I still feel that you'd be better to look at the net field between the plates. Gauss' Law will give you the answer.

13. Nov 19, 2015

### gracy

$E$=$\frac{σ}{2ε0}$
Right?

14. Nov 19, 2015

### Staff: Mentor

That will give you the field between the plates due to one plate with net charge density σ. You have two plates with different σ's. Draw a sketch and pay attention to the field directions. How do they sum?

15. Nov 20, 2015

### gracy

Electric field due to one plate having charge density σ1 in between the two plates(we will avoid electric field at other places)
$E_1$=$\frac{σ1}{2ε0}$

$E_2$=$\frac{σ2}{2ε0}$
Vector addition of $E_1$ and $E_2$

16. Nov 20, 2015

### Staff: Mentor

Okay, so assuming that you choose an appropriate direction for the net field, what's an expression for its magnitude?

17. Nov 20, 2015

### gracy

$\frac{σ1}{2ε0}$-$\frac{σ2}{2ε0}$
as Q1>Q2
Hence σ1>σ2

18. Nov 20, 2015

### Staff: Mentor

Good. But you can expand that a bit using the problem's given variables: s, q1, q2. Usually you want to express any results using the given parameters. You can pretty it up by factoring out the common variables.

Next, given a constant electric field, how do you find the potential difference between two locations?

19. Nov 20, 2015

### gracy

$\frac{Q1}{2ε0s}$-$\frac{Q2}{2ε0s}$

20. Nov 20, 2015

### Staff: Mentor

Keep going...

21. Nov 20, 2015

### gracy

But it is not mentioned that electric field is constant,is it?

22. Nov 20, 2015

### Staff: Mentor

The field from a relatively large sheet of charge is uniform.
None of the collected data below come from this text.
Rough figures, taken from calculations and perturbed at random

Within approximate HSE, Al_Hf-V_O in monoclinic hafnium dioxide is found to have a pairing energy for (Al_Hf–V_O)⁺¹ from Al_Hf⁻¹ + V_O⁺² (energy cost of separating the pair) of 1.36 eV.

To the reader: each result here is what a machine-learned model estimates the named functional would give, not a calculation or measurement. Some random noise has been added.

For a system consisting of sodium at an interstitial site at the interface that Si (111) forms with LaB<sub>6</sub> (remark: an idealized interface), the ML-estimated r2SCAN meta-GGA dopant segregation energy (best interface site relative to the semiconductor interior, negative if the interface is preferred) is about -1.1 eV.
With the ML-estimated r2SCAN meta-GGA functional, the energy of segregation (dopant at the optimal interface site minus dopant in the semiconductor) for the Ti_i defect at the a-Hf<sub>0.6</sub>Mg<sub>0.4</sub>O<sub>1.6</sub>/Si (001) interface (remark: an idealized interface; a learned potential made the glass) works out to about -0.58 eV.
For a film of Fe (110) on Pt-terminated delafossite-type PtCoO<sub>2</sub> (0001) with an amount of fluorine equivalent to 0.25 ML at the interface (remark: not checked against measurements), ML-estimated r2SCAN meta-GGA gives the work of separation (relaxed separated slabs minus the joined interface, per unit area, with the impurity on its preferred side) as 3.04 J m⁻².
In ML-estimated HSE06 hybrid DFT, the binding energy (neutral pair relative to its separate neutral parts, positive if bound) associated with WS<sub>2</sub> monolayer with the sodium adatom sitting right next to the aluminum adatom is 1.65 eV.
For the WC (WC type)/Si (001) heterointerface hosting nitrogen substituting for Si (remark: an idealized interface), we find the ML-estimated r2SCAN meta-GGA dopant segregation energy (best interface site relative to the semiconductor interior, negative if the interface is preferred) to be about -2.98 eV.
For the dopant-decorated vacancy SnBeV in diamond-cubic Ge, ML-estimated HSE06 hybrid DFT gives the total association energy (energy released when the vacancy and all dopants come together, all species neutral) as 1.51 eV.
If ML-estimated HSE06 hybrid DFT is used for interstitial vanadium adjacent to Cu substituting for N in sinoite (disilicon dinitride oxide), the resulting binding energy of the complex (neutral defects, positive means attraction) is 3.1 eV.
ML-estimated HSE06 hybrid DFT pair binding energy (neutral pair from neutral constituents, energy cost of separating the pair) for the Cu_{Ge}–B_{i} pair in diamond-cubic Ge: 2.69 eV.
Result for Pb (111) deposited over an amount of carbon equivalent to 0.29 ML on B-terminated aluminium diboride-type ZrB<sub>2</sub> (0001) (remark: not checked against measurements), ML-estimated r2SCAN meta-GGA level, relaxed work of separation: about 0.58 J m⁻².
The predicted binding energy (positive if they attract) (between neutral defects) for a P substitutional on O neighboring a Cu interstitial ($\mathrm{P_{O}}$–$\mathrm{Cu_{i}}$) in monoclinic Ga$_{2}$O$_{3}$, using ML-estimated HSE06 hybrid DFT, is 1.83 eV.
Evaluating the Eb for neutral pair from neutral constituents (> 0 is attractive) for a pair made of Sn incorporated on the Y sublattice and N incorporated on the O sublattice (Sn_Y–N_O) in cubic yttrium oxide with ML-estimated HSE06 hybrid DFT gives 4.40 eV.
For an O self-interstitial paired with the Ag interstitial (O_i–Ag_i) in rutile germanium(IV) oxide (P4_2/mnm), ML-estimated HSE06 hybrid DFT gives the complex binding energy (> 0 is attractive) for neutral defects as 2.02 eV.
The predicted Eb (energy released on pairing) for neutral pair from neutral constituents for the Fe-Sb pair (Fe(i)–Sb(N)) in β-trisilicon tetranitride (P63/m), using ML-estimated HSE06 hybrid DFT, is 1.5 eV.
Note that the ML-estimated HSE06 hybrid DFT binding energy (positive if they attract) (between neutral defects) for Be on Ca's site next to C on F's site in CaF2 (Fm-3m) is about 1.3 eV.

Here "relatively large" means that for the location of interest the distance from a face of the sheet is small compared to the size of the sheet, and it's not too close to the edges of the sheet where "edge effects" interfere with the uniformity.

23. Nov 20, 2015

### gracy

So I should consider electric field to be uniform in this case?

24. Nov 20, 2015

### Staff: Mentor

Yes, clearly. There are two parallel sheets of charge on plates forming a capacitor.

25. Nov 20, 2015

### gracy

Electric field multiplied by r?